The Company recorded an income tax benefit of $0.4 million and $4.7 million for the three months ended September 30, 2022 and 2021, respectively, and an income tax benefit of $2.5 million and $92.2 million for the nine months ended September 30, 2022 and 2021, respectively. The tax benefit for the three and nine months ended September 30, 2022 is primarily the result of recognizing the benefit of DTAs previously subject to the domestic valuation allowance and the foreign income tax provision. The tax benefit for the three and nine months ended September 30, 2021 was primarily the result of the deferred tax liability associated with acquisitions that occurred during the year and the tax liability associated with foreign subsidiaries. The net deferred tax liabilities recorded in connection with the prior year acquisitions and our current year taxable income provided additional sources of taxable income to support the realizability of pre-existing DTAs. The Company continues to maintain a partial valuation allowance for the domestic DTAs.
On August 16, 2022, President Biden signed the Inflation Reduction Act of 2022 (the “IRA”) into law. The IRA includes a new corporate alternative minimum tax (the “Corporate AMT”) of 15% on the adjusted financial statement income (the “AFSI”) of corporations with average AFSI exceeding $1.0 billion over a three-year period. The Corporate AMT is effective for tax years beginning after December 31, 2022 and is not expected to impact the Company. Additionally, the IRA imposes an excise tax of 1% on the fair market value of net stock repurchases made after December 31, 2022. The impact of this latter provision to the Company will be dependent upon the extent of share repurchases made in future periods.
Due to uncertainty as to the realization of benefits from the Company's domestic and certain international DTAs, including net operating loss carryforwards and research and development tax credits, the Company has a partial valuation allowance reserved against such assets.
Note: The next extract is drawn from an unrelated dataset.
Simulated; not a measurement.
{"formula": "ScPd6As", "space_group": "P4/mmm", "property": "relaxed structure and formation energy", "method": {"name": "r²SCAN", "program": "dft", "known_error": "On alloys and other crystals with few anions or none in our tests, it missed measured formation enthalpies by 0.05 eV per atom and volumes by 1.5% on average. Its competing phases and elements may have used any of our builds. Put on one zero, their energies agreed within 0.13 meV per atom in nine of ten, but about one magnetic run in fifty ended in another state."}, "notes": ["A learned potential took the relaxation's first steps, and DFT finished it. No distortion of lower symmetry was looked for, except any that an order of spins or orbitals brings, so the crystal may be unstable against one.", "The hull is built from a list of measured and predicted phases of these elements, in the same method. Most of those were relaxed by a learned potential and then loosely by DFT, which in a few left the potential's cell as it was.", "In our tests the cohesive energies of 22 transition metals missed by 0.4 eV per atom on average, and a compound carries its elements' errors in proportion.", "The states at the Fermi level are averaged over about 0.1 eV.", "A label such as Pd1 counts that element's sites, in the structure's order.", "The formation energy is relative to hcp Sc (ferromagnetic in r²SCAN, unlike the real metal; the moments lower that metal by about 40 meV per Sc atom), fcc Pd (ferromagnetic in r²SCAN, unlike the real metal; the moments lower that metal by about 10 meV per Pd atom) and black As (not its usual form).", "Our list of phases has no other structure of this formula, so none was compared."], "structure": {"cell": {"a": 3.944, "c": 7.909}, "sites": [["Sc", "1a", 0, 0, 0], ["Pd", "1c", 0.5, 0.5, 0], ["Pd", "1d", 0.5, 0.5, 0.5], ["Pd", "4i", 0, 0.5, 0.2541], ["As", "1b", 0, 0, 0.5]], "relaxed_in": "r²SCAN", "before_relaxation": {"source": "a calculated one from the Alexandria database", "space_group": "P4/mmm", "cell": {"a": 3.976, "c": 7.996}, "sites": [["Sc", "1a", 0, 0, 0], ["Pd", "1c", 0.5, 0.5, 0], ["Pd", "1d", 0.5, 0.5, 0.5], ["Pd", "4i", 0, 0.5, 0.2536], ["As", "1b", 0, 0, 0.5]]}}, "values": {"formation_energy_eV_per_atom": -0.534, "energy_above_hull_meV_per_atom": 113, "cohesive_energy_eV_per_atom": 4.47, "band_gap_eV": 0.0, "states_at_fermi_level_per_eV_per_atom": 0.3, "unenhanced_sommerfeld_coefficient_mJ_per_K2_per_mol_of_atoms": 0.7, "density_g_per_cm3": 10.23, "volume_Å3_per_atom": 15.38, "magnetic_order": "none", "dimensions_of_bonding": 3, "is_polar": false, "nearest_neighbours_Å": {"Pd–As": 2.77, "Pd–Pd": 2.77, "Sc–Pd": 2.79}, "neighbours": {"Sc": "12 Pd (4 at 2.79 and 8 at 2.82 Å) [cuboctahedron]", "Pd1": "4 Sc at 2.79 Å and 8 Pd at 2.82 Å [cuboctahedron]", "Pd2": "8 Pd at 2.77 Å and 4 As at 2.79 Å", "Pd3": "8 Pd (2 at 2.77, 4 at 2.79 and 2 at 2.82 Å), 2 As at 2.77 Å and 2 Sc at 2.82 Å", "As": "12 Pd (8 at 2.77 and 4 at 2.79 Å) [AsPd₁₂ cuboctahedron]"}, "shortest_distances_of_other_pairs_Å": {"Sc–Sc": 3.94}, "lowest_mixture_of_other_formulas": [{"formula": "Sc2Pd8As", "space_group": "P4/mmm", "share_of_atoms": 0.458, "formation_energy_eV_per_atom": -0.796, "structure_is_by_analogy": true}, {"formula": "ScPd5As", "space_group": "P4/mmm", "share_of_atoms": 0.292, "formation_energy_eV_per_atom": -0.733, "structure_is_from": "Alexandria"}, {"formula": "Pd5As", "space_group": "C2/m", "share_of_atoms": 0.25, "formation_energy_eV_per_atom": -0.273, "structure_is_from": "the Materials Project"}], "energy_above_that_mixture_meV_per_atom": 113}, "notes_on_the_results": {"notes": ["Through its 4 As, Pd2 shares edges with 12 Pd, and corners with 20 Pd (Pd–As–Pd 120 to 180°). Through its 2 As, Pd3 shares edges with 3 Pd, and corners with 16 Pd (Pd–As–Pd 60 to 180°). That count leaves out Sc.", "No lower state came from starting with parallel spins.", "Its electrons could fill whole bands, but these overlap the next by at least 0.99 eV."]}, "run_times": {"relaxation_and_ground_state": ["The learned potential PET-MAD, first guess at the structure, which DFT may not use (8 atoms): 11 s on 4 vCPUs (AMD EPYC).", "r²SCAN single point, 5 runs (8 atoms): from 8 s (294 k-points, light settings) to 17 s (810 k-points) on 4 vCPUs, summing to 59 s.", "r²SCAN relaxation (8 atoms, 294 k-points, 4 steps): 15 s on 4 vCPUs (AMD EPYC).", "r²SCAN single point with band energies (8 atoms, 384 k-points, bands at 186 k-points): 17 s on 4 vCPUs (Intel Xeon).", "Together these used 6.8 vCPU-minutes."]}}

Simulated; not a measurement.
{"formula": "BaPtO2", "space_group": "Cmcm", "property": "relaxed structure and formation energy", "method": {"name": "r²SCAN", "program": "dft", "known_error": "On oxides and halides in our tests, it missed measured formation enthalpies by 0.07 eV per atom and volumes by 1% on average. Its competing phases and elements may have used any of our builds. Put on one zero, their energies agreed within 0.13 meV per atom in nine of ten, but about one magnetic run in fifty ended in another state."}, "notes": ["A learned potential took the relaxation's first steps, and DFT finished it. No distortion of lower symmetry was looked for, except any that an order of spins or orbitals brings, so the crystal may be unstable against one.", "The values with spin–orbit coupling rest on a further run, with no atom moved. All the others leave it out.", "The hull is built from a list of measured and predicted phases of these elements, in the same method. Most of those were relaxed by a learned potential and then loosely by DFT, which in a few left the potential's cell as it was.", "In our tests the cohesive energies of 22 transition metals missed by 0.4 eV per atom on average, and a compound carries its elements' errors in proportion.", "The formation energy is relative to bcc Ba, fcc Pt and O₂ molecules."], "caution": "Some of these results are doubtful; see the notes after them.", "structure": {"cell": {"a": 5.78, "b": 9.085, "c": 5.567}, "sites": [["Ba", "4c", 0, 0.345, 0.25], ["Pt", "4a", 0, 0, 0], ["O", "8g", 0.2272, 0.0816, 0.25]], "relaxed_in": "r²SCAN", "before_relaxation": {"source": "a calculated one from the Alexandria database", "space_group": "Cmcm", "cell": {"a": 5.854, "b": 9.213, "c": 5.666}, "sites": [["Ba", "4c", 0, 0.3441, 0.25], ["Pt", "4a", 0, 0, 0], ["O", "8g", 0.2261, 0.0806, 0.25]]}}, "values": {"formation_energy_eV_per_atom": -1.758, "energy_above_hull_meV_per_atom": 75, "cohesive_energy_eV_per_atom": 5.11, "band_gap_eV": 1.09, "gap_is_direct": true, "least_direct_gap_eV": 1.09, "density_g_per_cm3": 8.28, "volume_Å3_per_atom": 18.27, "magnetic_order": "none", "formation_energy_with_spin_orbit_eV_per_atom": -1.753, "band_gap_with_spin_orbit_eV": 1.06, "least_direct_gap_with_spin_orbit_eV": 1.08, "dimensions_of_bonding": 3, "is_polar": false, "nearest_neighbours_Å": {"Pt–O": 2.05, "Ba–O": 2.67}, "neighbours": {"Ba": "8 O (2 at 2.67, 2 at 2.73 and 4 at 3.27 Å)", "Pt": "4 O at 2.05 Å and 2 Pt at 2.78 Å [PtO₄ square, angles 80 to 100°]", "O": "2 Pt at 2.05 Å (85° apart) and 4 Ba (1 at 2.67, 1 at 2.73 and 2 at 3.27 Å)"}, "shortest_distances_of_other_pairs_Å": {"Ba–Pt": 3.43, "Ba–Ba": 3.96}, "lowest_mixture_of_other_formulas": [{"formula": "Ba4Pt3O9", "space_group": "P1", "share_of_atoms": 0.667, "formation_energy_eV_per_atom": -1.93, "structure_is_from": "the Materials Project"}, {"formula": "Ba2PtO3", "space_group": "Immm", "share_of_atoms": 0.25, "formation_energy_eV_per_atom": -2.184, "structure_is_by_analogy": true}, {"formula": "Pt", "share_of_atoms": 0.083}], "energy_above_that_mixture_meV_per_atom": 75}, "notes_on_the_results": {"notes": ["In a separate calculation of its elastic constants at 0 K, a strain lowered the structure's energy, so it came out mechanically unstable. These values are for it undistorted.", "Through its 8 O, Ba shares faces with 2 Ba, edges with 6 Ba and 6 Pt, and corners with 4 Ba and 4 Pt. Through its 4 O, Pt shares edges with 6 Ba and 2 Pt, and corners with 4 Ba.", "Another structure of this formula, one from our own calculations in space group Cmcm too but with its atoms arranged differently, lies 29 meV per atom below the crystal. That structure has a formation energy of −1.786 eV per atom and 19.4 Å³ per atom, and is listed with 8 atoms in its primitive cell. On its own mesh of k-points, that structure's gap is 2.3 eV in r²SCAN.", "No moments survive from a start with parallel spins.", "The band gap is direct, at Γ.", "In our tests on compounds of Rh, Ir, Pd, Pt or Au with oxygen or a halogen, so narrow a gap in r²SCAN was typically 45 to 65% narrower than HSE06's, which may itself be too wide."]}, "run_times": {"relaxation_and_ground_state": ["The learned potential PET-MAD, first guess at the structure, which DFT may not use (8 atoms): 13 s on 4 vCPUs (AMD EPYC).", "r²SCAN single point, 3 runs (8 atoms): from 7 s (48 k-points) to 10 s (256 k-points) on 4 vCPUs (AMD EPYC), summing to 26 s.", "r²SCAN relaxation (8 atoms, 60 k-points, 6 steps): 10 s on 4 vCPUs (AMD EPYC).", "r²SCAN single point with band energies, 2 runs (8 atoms, 60 k-points): 7 s (bands at 12 k-points) and 12 s (bands at 76 k-points) on 4 vCPUs (AMD EPYC).", "r²SCAN+SOC single point with band energies (8 atoms, 48 k-points, bands at 11 k-points): 14 s on 4 vCPUs (AMD EPYC).", "Together these used 5.5 vCPU-minutes."]}}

The Company intends to continue to maintain a partial valuation allowance on the DTAs until there is sufficient evidence to support the reversal of all or some additional portion of these allowances.
Due to the net operating loss carryforwards, all of the Company's United States federal and a majority of its state returns are open to examination by the Internal Revenue Service and state jurisdictions for all years since inception. The 2017 U.S. Income Tax Return for Telaria, Inc. was under examination by the IRS, which was closed during the period ended June 30, 2021 with no change to tax as reported. For the Netherlands and the United Kingdom, all tax years remain open for examination by the local country tax authorities, for France only 2018 forward are open for examination, for Singapore 2017 and forward are open for examination, for Australia, Brazil, Canada, Germany, Italy, New Zealand, and Malaysia 2016 and forward are open for examination, and for Japan 2014 and forward remain open for examination.
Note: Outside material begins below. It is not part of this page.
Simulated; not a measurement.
{"formula": "V3Ni", "space_group": "Pm-3n", "property": "optical response and colour of a metal", "method": {"name": "r²SCAN", "program": "dft", "known_error": "In our tests on 21 metals, its reflectance near 633 nm missed the measured one by 4 percentage points in the median, but by 19 to 28 in copper, TiN and AuAl₂, and in an earlier test by 38 in VN."}, "notes": ["The spectrum is that of independent particles, without local fields or spin–orbit coupling. The free electrons' damping isn't calculated, but taken as 0.1 eV. The transitions between bands are smeared by 0.1 eV, and their lifetimes, which would smooth peaks and dips, are left out.", "A reflectance is a flat surface's at normal incidence, and the colour is that of its mirror reflection in daylight. They and ε are means over polarisations. The film is free-standing and has that mean ε, and the sunlight is AM1.5G. The sphere is far smaller than the wavelength, and a value for a range is a mean over photon energy.", "These are the figures of the magnetic order that is given, and can change much with that order. The plasma energy and colour can be far off if the moments are false. Its magnetic order, with its orbitals, has less symmetry than the structure, and so adds to any difference between polarisations. Domains, or warmth, would average that part out.", "The lowest plasmon is taken as the first energy at which ε₁ rises through zero with an ε₂ under 2, or under 5 if that zero is sharp. The strongest peak of energy loss can lie far higher. Over 8 eV ε₁ often grazes zero, so the plasmon can be many eV wide, and another zero could have counted. Its energy hasn't been tested against measurement."], "caution": "The crystal's structure or ground state is in some doubt; see the notes after the results.", "values": {"unscreened_plasma_energy_of_free_electrons_eV": 2.52, "least_unscreened_plasma_energy_over_polarisations_eV": 2.41, "lowest_plasmon_eV": 10.74, "interband_onset_eV": null, "reflectance_percent": {"450 nm": 60, "550 nm": 70, "633 nm": 71, "650 nm": 71}, "permittivity_at_633_nm": {"ε1": -14, "ε2": 41}, "interband_ε2": {"0.5 eV": 127, "0.75 eV": 82, "1 eV": 64, "1.25 eV": 57, "1.5 eV": 54, "2 eV": 38, "3 eV": 18, "5 eV": 9.0}, "plasmonic_quality_−ε1/ε2_at_633_nm": 0.35, "colour_CIELAB": {"L*": 87, "a*": -2, "b*": 8, "C*": 8}, "sunlight_absorbed_by_an_opaque_piece_percent": 32, "daylight_through_a_10_nm_film_percent": 13, "absorption_of_a_small_sphere_in_water_um2_per_um3": {"400 to 700 nm": 11, "700 to 1350 nm": 2.6}, "mean_interband_ε2_from_800_to_2500_nm": 71}, "structure": {"cell": {"a": 4.641}, "sites": [["V", "6c", 0.25, 0, 0.5], ["Ni", "2a", 0, 0, 0]], "relaxed_in": "r²SCAN", "starting_structure": "a calculated one from the Materials Project"}, "ground_state": {"method": "r²SCAN", "program": "dft", "energy_above_hull_meV_per_atom": 0, "magnetic_order": "antiferromagnetic"}, "notes_on_the_results": {"notes": ["The free electrons' plasma energy is 2.52 eV (2.6 at 45° from c, 2.6 along a and 2.4 at 45° from b). The mean ε₁ first rises through zero at 0.10 eV, but with an ε₂ of 514 that is too damped to count as a plasmon. The lowest zero that is sharp, or has little loss, is the plasmon at 10.74 eV.", "Up to 8 eV, the mean ε₂ of the transitions between bands has a local peak of 4.4 at 7.4 eV. It is already over 1 at 0.3 eV, the lowest energy that is looked at, so no onset is given. A clear window, in which it stays under 1 just above the plasmon, is looked for only where the plasmon lies under 5 eV.", "The absorption of a small sphere of it in water has no strong, clear peak between 0.5 and 5 eV, but rises to 50 μm² per μm³ by 5 eV. The sphere's plasmon needs ε₁ near −3.5 and a small ε₂.", "From 0.43 eV to 0.82 eV, ε₁ is negative for one polarisation and positive for another. But to count as hyperbolic it has to be larger in size than ε₂ in both, and no such range is 0.05 eV wide. Within that stretch it comes nearest at 0.48 eV, where ε is −5.4 + 139i along a and 7.1 + 137i at 45° from c.", "The remaining notes are on the crystal's structure and ground state.", "DFT often gives a metal weak moments that the real one lacks, so this one's may not be real."]}, "run_times": {"this_property": ["r²SCAN single point with independent-particle optics (8 atoms, 864 k-points, 73 empty bands, spin-polarised): 27 min on 16 vCPUs (Intel Xeon)."]}}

Pursuant to Section 382 of the Internal Revenue Code, the Company and Telaria, Inc. both underwent ownership changes for tax purposes (i.e. a more than 50% change in stock ownership in aggregated 5% shareholders) on April 1, 2020 due to the
Telaria Merger. As a result, the use of our total domestic NOL carryforwards and tax credits generated prior to the ownership change will be subject to annual use limitations under Section 382 and Section 383 of the Code and comparable state income tax laws. The Company believes that the ownership change will not impact our ability to utilize substantially all of our NOLs and state research and development carryforward tax credits to the extent it will generate taxable income that can be offset by such losses. The Company reasonably expects its pre-2021 federal research and development carryforward tax credits will not be recovered prior to expiration.
There was no material change to the Company's unrecognized tax benefits in the nine months ended September 30, 2022 and the Company does not expect to have any material changes to unrecognized tax benefits through the end of the fiscal year.